Maybe an economist can explain to me.. if you remove taxes on groceries does the price of groceries just go up by the amount of the tax? I suppose that’s not the case with EVs, but it must also depend on how free the market is (opportunity for seller collusion)
Ooo! OOO! I love demand curves!

This is from a blog talking about adding a cigarette tax, but the principles apply to any good, you just have to reverse the movement of the arrows (instead of going from supply to supply+tax, we're going from supply+tax to supply).
Under the economic principle of rational actors, buyers are adjusting their purchases of groceries because of the tax. People who would buy a gallon of milk when it's $2.50, but not when it's $3 are currently not buying milk. If we removed the taxes, those buyers would buy milk. This is shown by the difference in quantity purchased between "supply+tax" and "supply".

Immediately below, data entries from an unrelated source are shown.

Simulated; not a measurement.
{"formula": "ZnGeP2", "space_group": "I-42d", "property": "point defect", "of": {"defect": "P on Zn's site"}, "method": {"name": "HSE06 supercell at one k-point, with the atoms held where r²SCAN left them after a search in PBEsol, and corrected for its size", "program": "VASP 6.6.1, with our DFT code for the band gap and the permittivities, and pydefect 0.10.1 for the correction", "known_error": "This sort of defect wasn't checked systematically, but donors' levels deeper than 0.1 eV were 0.3 eV from measured ones on average, and anion vacancies' 0.5 eV."}, "notes": ["Charges from +3 to −3 were calculated, in a supercell of 48 atoms whose images lie 10.1 Å apart. There, at one mean-value k-point, away from Γ, VASP relaxed 24 defect structures with PBEsol, and then, with r²SCAN, the best at each charge that the defect held. A relaxation stops, often at its first step in the second functional, once it is predicted to gain under 4 meV more in the first or 8 meV in the second, and that gain is counted. One that runs out of steps may have up to 50 meV left. The size correction (after Kumagai and Oba) uses a static permittivity of 12.1 to 12.4 by axis.", "Only the nearest neighbours are listed, so longer bonds may be left out.", "The remaining notes are on the crystal's structure and ground state.", "The gap in r²SCAN is typically 20 to 30% too narrow, by our tests."], "caution": "Some of these results are doubtful; see the notes after them.", "values": {"host_band_gap_eV": 1.89, "stable_charges": [3, 2, 1, 0, -1], "transition_levels": [{"charges": "+3/+2", "above_valence_band_eV": 0.2, "below_conduction_band_eV": 1.69}, {"charges": "+2/+1", "above_valence_band_eV": 0.49, "below_conduction_band_eV": 1.4}, {"charges": "+1/0", "above_valence_band_eV": 1.22, "below_conduction_band_eV": 0.67}, {"charges": "0/-1", "above_valence_band_eV": 1.34, "below_conduction_band_eV": 0.55}]}, "structure": {"cell": {"a": 5.447, "c": 10.73}, "sites": [["Zn", "4a", 0, 0, 0], ["Ge", "4b", 0, 0, 0.5], ["P", "8d", 0.2542, 0.25, 0.125]], "relaxed_in": "r²SCAN", "starting_structure": "a measured one from the Crystallography Open Database"}, "ground_state": {"method": "r²SCAN", "program": "our DFT code", "energy_above_hull_meV_per_atom": 0, "magnetic_order": "none"}, "notes_on_the_results": {"notes": ["VASP then ran HSE06 on seven of the defect's structures and on the perfect cell, with the atoms held. Those are the states that were stable in r²SCAN or might become so, and the hybrid hasn't tested any other charge. The valence-band top is the perfect cell's highest level, moved by r²SCAN's step from its k-point to the true top, and the gap of 1.9 eV is HSE06's by our DFT code.", "As the Fermi level rises through the gap, the defect's charge goes from +3 to +2, then +1, then 0, then −1. (+3/+2) lies 0.20 eV above the valence-band top and 1.69 eV below the conduction-band bottom. (+2/+1) lies 0.49 eV above the valence-band top and 1.40 eV below the conduction-band bottom. (+1/0) lies 1.22 eV above the valence-band top and 0.67 eV below the conduction-band bottom. (0/−1) lies 1.34 eV above the valence-band top and 0.55 eV below the conduction-band bottom.", "Counting from the valence-band top, the study from r²SCAN's energies, in the same gap, has (+3/+2) at 0.11 eV; (+2/+1) at 0.49 eV; (+1/0) at 1.11 eV; (0/−1) at 1.32 eV.", "At a charge of +3, it has 4 P at 2.27 Å, where Zn had 4 P at 2.36 Å. At a charge of +2, with one unpaired electron and 66% of the atoms' spin on three P, it has 4 P at 2.28 to 2.35 Å, where Zn had 4 P at 2.36 Å. At a charge of +1, it has 4 P at 2.30 to 2.36 Å, where Zn had 4 P at 2.36 Å. At a charge of 0, with one unpaired electron and 61% of the atoms' spin on two P, it has 4 P at 2.23 to 2.61 Å, where Zn had 4 P at 2.36 Å, and lies 0.5 Å off the site. At a charge of −1, it has 3 P at 2.20 to 2.36 Å, where Zn had 4 P at 2.36 Å, and lies 0.7 Å off the site.", "That near the valence-band top, and at so high a charge, (+3/+2) may not lie in the gap at all, given the error of the correction for the cell's size.", "The charge 0 is stable by only 0.06 eV, which is within this method's error, so it may not be stable at all.", "The remaining notes are on the crystal's structure and ground state.", "Learned potentials relaxed some other structures of this formula and put them higher, and DFT didn't calculate them, so one may still be lower."]}, "run_times": {"this_property": ["Our DFT code, r²SCAN single point (8 atoms, 75 k-points): 3 s on 4 vCPUs (AMD EPYC).", "Our DFT code, HSE06 single point with band energies (8 atoms, 5×5×5 k-mesh, bands at 3 k-points): 34 s on 16 vCPUs (AMD EPYC).", "Our DFT code, r²SCAN single point with band energies (8 atoms, 147 k-points, bands at 4 k-points): 4 s on 4 vCPUs (AMD EPYC).", "Our DFT code, r²SCAN DFPT Γ-point phonons, permittivity and Born charges with their ground state (8 atoms, 5×5×5 k-mesh, 6×6×6 k-mesh for the field's response in a reduced basis): 2.2 min on 16 vCPUs (Intel Xeon).", "pydefect, finite-size charge corrections, 33 runs: 2 to 4 s each on 4 vCPUs, summing to 74 s.", "Its runs, timed or not, include those on the perfect crystal, and the semilocal search for the defect's structures."]}}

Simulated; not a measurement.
{"formula": "Mg2RhAg", "space_group": "Fm-3m", "property": "relaxed structure and formation energy", "method": {"name": "r²SCAN", "program": "dft", "known_error": "On alloys and other crystals with few anions or none in our tests, it missed measured formation enthalpies by 0.05 eV per atom and volumes by 1.5% on average. Its competing phases and elements may have used any of our builds. Put on one zero, their energies agreed within 0.13 meV per atom in nine of ten, but about one magnetic run in fifty ended in another state."}, "notes": ["The hull is built from a list of measured and predicted phases of these elements, in the same method. Most of those were relaxed by a learned potential and then loosely by DFT, which in a few left the potential's cell as it was.", "In our tests the cohesive energies of 22 transition metals missed by 0.4 eV per atom on average, and a compound carries its elements' errors in proportion.", "The states at the Fermi level are averaged over about 0.1 eV.", "The formation energy is relative to hcp Mg, fcc Rh and fcc Ag.", "The relaxed crystal is itself among the listed phases, one from the Materials Project."], "caution": "Some of these results are doubtful; see the notes after them.", "structure": {"cell": {"a": 6.359}, "sites": [["Mg", "8c", 0.25, 0.25, 0.25], ["Rh", "4a", 0, 0, 0], ["Ag", "4b", 0.5, 0.5, 0.5]], "relaxed_in": "r²SCAN", "before_relaxation": {"source": "a calculated one from the Alexandria database", "space_group": "I4/mmm", "cell": {"a": 4.371, "c": 6.933}, "sites": [["Mg", "4d", 0, 0.5, 0.25], ["Rh", "2a", 0, 0, 0], ["Ag", "2b", 0, 0, 0.5]]}}, "values": {"formation_energy_eV_per_atom": -0.36, "energy_above_hull_meV_per_atom": 22, "cohesive_energy_eV_per_atom": 3.29, "band_gap_eV": 0.0, "states_at_fermi_level_per_eV_per_atom": 0.37, "unenhanced_sommerfeld_coefficient_mJ_per_K2_per_mol_of_atoms": 0.87, "density_g_per_cm3": 6.7, "volume_Å3_per_atom": 16.07, "magnetic_order": "none", "dimensions_of_bonding": 3, "is_polar": false, "nearest_neighbours_Å": {"Mg–Ag": 2.75, "Mg–Rh": 2.75}, "neighbours": {"Mg": "4 Rh at 2.75 Å, 4 Ag at 2.75 Å and 6 Mg at 3.18 Å", "Rh": "8 Mg at 2.75 Å and 6 Ag at 3.18 Å", "Ag": "8 Mg at 2.75 Å and 6 Rh at 3.18 Å"}, "lowest_mixture_of_other_formulas": [{"formula": "Mg3Rh2Ag", "space_group": "Cmmm", "share_of_atoms": 0.75, "formation_energy_eV_per_atom": -0.437, "structure_is_from": "Alexandria"}, {"formula": "MgAg", "space_group": "Pm-3m", "share_of_atoms": 0.25, "formation_energy_eV_per_atom": -0.211, "structure_is_from": "the Materials Project"}], "energy_above_that_mixture_meV_per_atom": 20}, "notes_on_the_results": {"notes": ["DFT reaches this structure both by itself and after a learned potential has taken the relaxation's first steps. No distortion of lower symmetry was looked for, except any that an order of spins or orbitals brings, so the crystal may be unstable against one.", "The crystal's relaxation began in space group I4/mmm with 4 atoms in the primitive cell, and ended within 0.03 Å of the higher symmetry of space group Fm-3m.", "The crystal lies 22 meV per atom above another structure of this formula, one from OQMD in space group P4/mmm. That structure has a formation energy of −0.382 eV per atom and 16.3 Å³ per atom, and is listed with 4 atoms in its primitive cell. On its own mesh of k-points, that structure's gap is zero in r²SCAN.", "No lower state came from starting with parallel or opposed spins."]}, "run_times": {"relaxation_and_ground_state": ["The learned potential PET-MAD, first guess at the structure, which DFT may not use (4 atoms): 12 s on 4 vCPUs (Intel Xeon).", "r²SCAN single point, 8 runs: from 4 s (4 atoms, 8×8×8 k-mesh, light settings) to 25 s (8 atoms, 256 k-points, spin-polarised, light settings) on 4 vCPUs (Intel Xeon), summing to 86 s.", "r²SCAN relaxation, 4 runs (4 atoms): from 7 s (6×6×6 k-mesh, 4 steps) to 18 s (600 k-points, 11 steps) on 4 vCPUs (Intel Xeon), summing to 51 s.", "r²SCAN relaxation (4 atoms, 15×15×15 k-mesh, 5 steps): 9 s on 16 vCPUs (Intel Xeon).", "r²SCAN single point with band energies (4 atoms, 9×9×9 k-mesh, bands at 307 k-points): 13 s on 4 vCPUs (Intel Xeon).", "Together these used 13 vCPU-minutes."]}}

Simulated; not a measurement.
{"formula": "TiTa3Nb4", "space_group": "P4/mmm", "property": "optical response and colour of a metal", "method": {"name": "r²SCAN", "program": "dft", "known_error": "In our tests on 21 metals, its reflectance near 633 nm missed the measured one by 4 percentage points in the median, but by 19 to 28 in copper, TiN and AuAl₂, and in an earlier test by 38 in VN."}, "notes": ["The spectrum is that of independent particles, without local fields or spin–orbit coupling. The free electrons' damping isn't calculated, but taken as 0.1 eV. The transitions between bands are smeared by 0.1 eV, and their lifetimes, which would smooth peaks and dips, are left out.", "A reflectance is a flat surface's at normal incidence, and the colour is that of its mirror reflection in daylight. They and ε are means over polarisations. The film is free-standing and has that mean ε, and the sunlight is AM1.5G. The sphere is far smaller than the wavelength, and a value for a range is a mean over photon energy. The dip is the lowest clear local minimum from 390 to 750 nm, and its place is only rough.", "These are the figures of the magnetic order that is given, and can change much with that order. The plasma energy and colour can be far off if the moments are false.", "The lowest plasmon is taken as the first energy at which ε₁ rises through zero with an ε₂ under 2, or under 5 if that zero is sharp. The strongest peak of energy loss can lie far higher. Over 8 eV ε₁ often grazes zero, so the plasmon can be many eV wide, and another zero could have counted. Its energy hasn't been tested against measurement.", "The remaining notes are on the crystal's structure and ground state.", "r²SCAN can give a metal moments that are too large, or that the real one lacks, and can choose the wrong order."], "structure": {"cell": {"a": 4.671, "c": 6.588}, "sites": [["Ti", "1a", 0, 0, 0], ["Ta", "1b", 0, 0, 0.5], ["Ta", "1c", 0.5, 0.5, 0], ["Ta", "1d", 0.5, 0.5, 0.5], ["Nb", "4i", 0, 0.5, 0.2518]], "relaxed_in": "r²SCAN", "starting_structure": "a calculated one from the Alexandria database"}, "values": {"unscreened_plasma_energy_of_free_electrons_eV": 7.42, "polarisation_of_plasmon_and_onset": "none, as they are those of the mean ε", "lowest_plasmon_eV": 13.67, "interband_onset_eV": null, "reflectance_percent": {"450 nm": 49, "550 nm": 45, "633 nm": 53, "650 nm": 56}, "permittivity_at_633_nm": {"ε1": -3.8, "ε2": 12}, "dip_in_reflectance": {"wavelength_nm": 540, "reflectance_percent": 45}, "interband_ε2": {"0.5 eV": 65, "0.75 eV": 30, "1 eV": 18, "1.25 eV": 15, "1.5 eV": 13, "2 eV": 11, "3 eV": 18, "5 eV": 20}, "plasmonic_quality_−ε1/ε2_at_633_nm": 0.32, "colour_CIELAB": {"L*": 74, "a*": 5, "b*": -2, "C*": 5}, "sunlight_absorbed_by_an_opaque_piece_percent": 32, "daylight_through_a_10_nm_film_percent": 32, "width_of_hyperbolic_range_eV": 0.0, "absorption_of_a_small_sphere_in_water_um2_per_um3": {"400 to 700 nm": 16, "700 to 1350 nm": 4.2}, "mean_interband_ε2_from_800_to_2500_nm": 24}, "ground_state": {"method": "r²SCAN", "program": "dft", "energy_above_hull_meV_per_atom": 33, "magnetic_order": "ferromagnetic"}, "notes_on_the_results": {"notes": ["The mean ε₁ first rises through zero at 2.15 eV, but with an ε₂ of 13 that is too damped to count as a plasmon. The lowest zero that is sharp, or has little loss, is the plasmon at 13.67 eV.", "Up to 8 eV, the mean ε₂ of the transitions between bands has local peaks of 18 at 2.9 eV and 23 at 4.8 eV. It is already over 1 at 0.3 eV, the lowest energy that is looked at, so no onset is given. A clear window, in which it stays under 1 just above the plasmon, is looked for only where the plasmon lies under 5 eV.", "Between 0.5 and 5 eV, a small sphere of it in water absorbs with its most prominent peak at 3.84 eV, where its cross-section for each volume is 27 μm² per μm³ and ε is 1.6 + 13i. The sphere's plasmon needs ε₁ near −3.5 and a small ε₂.", "From 3.49 eV to 3.58 eV, ε₁ is negative for one polarisation and positive for another. But to count as hyperbolic it has to be larger in size than ε₂ in both, and no such range is 0.05 eV wide. Within that stretch it comes nearest at 3.54 eV, where ε is 0.21 + 14i across c and −0.19 + 14i along c."]}, "run_times": {"this_property": ["r²SCAN single point with independent-particle optics (8 atoms, 768 k-points, 384-point k-mesh for the optics, 139 bands, k·p interpolation between the k-points, spin-polarised): 2.8 min on 4 vCPUs (AMD EPYC)."]}}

On the production side, if we assume sellers are only making $2 per gallon of milk, so the same number of producers are willing to sell at $2 with and without tax. This is shown by the vertical line at 400 quantity in the graph between supply and supply+tax.
Without the tax, the price and quantity would equalize at the market rate. People who are willing to buy milk at $3 and can now get it at $2.50 have a "demand surplus". Sellers who are willing to sell at $2 but can sell at $2.50 have a supply surplus. Those groups are economically better off than they were with the tax. This is represented by the sum of the areas in green, red and blue.
The government is worse off economically because it doesn't have the revenue that resulted from the demand and supply surpluses (areas in red and green).
Overall, the economy is better off by the area in blue without tax, the "dead weight loss". However, if we're talking about the cigarette example, we need to weigh the economic loss against the public policy gain of lower rates of smoking.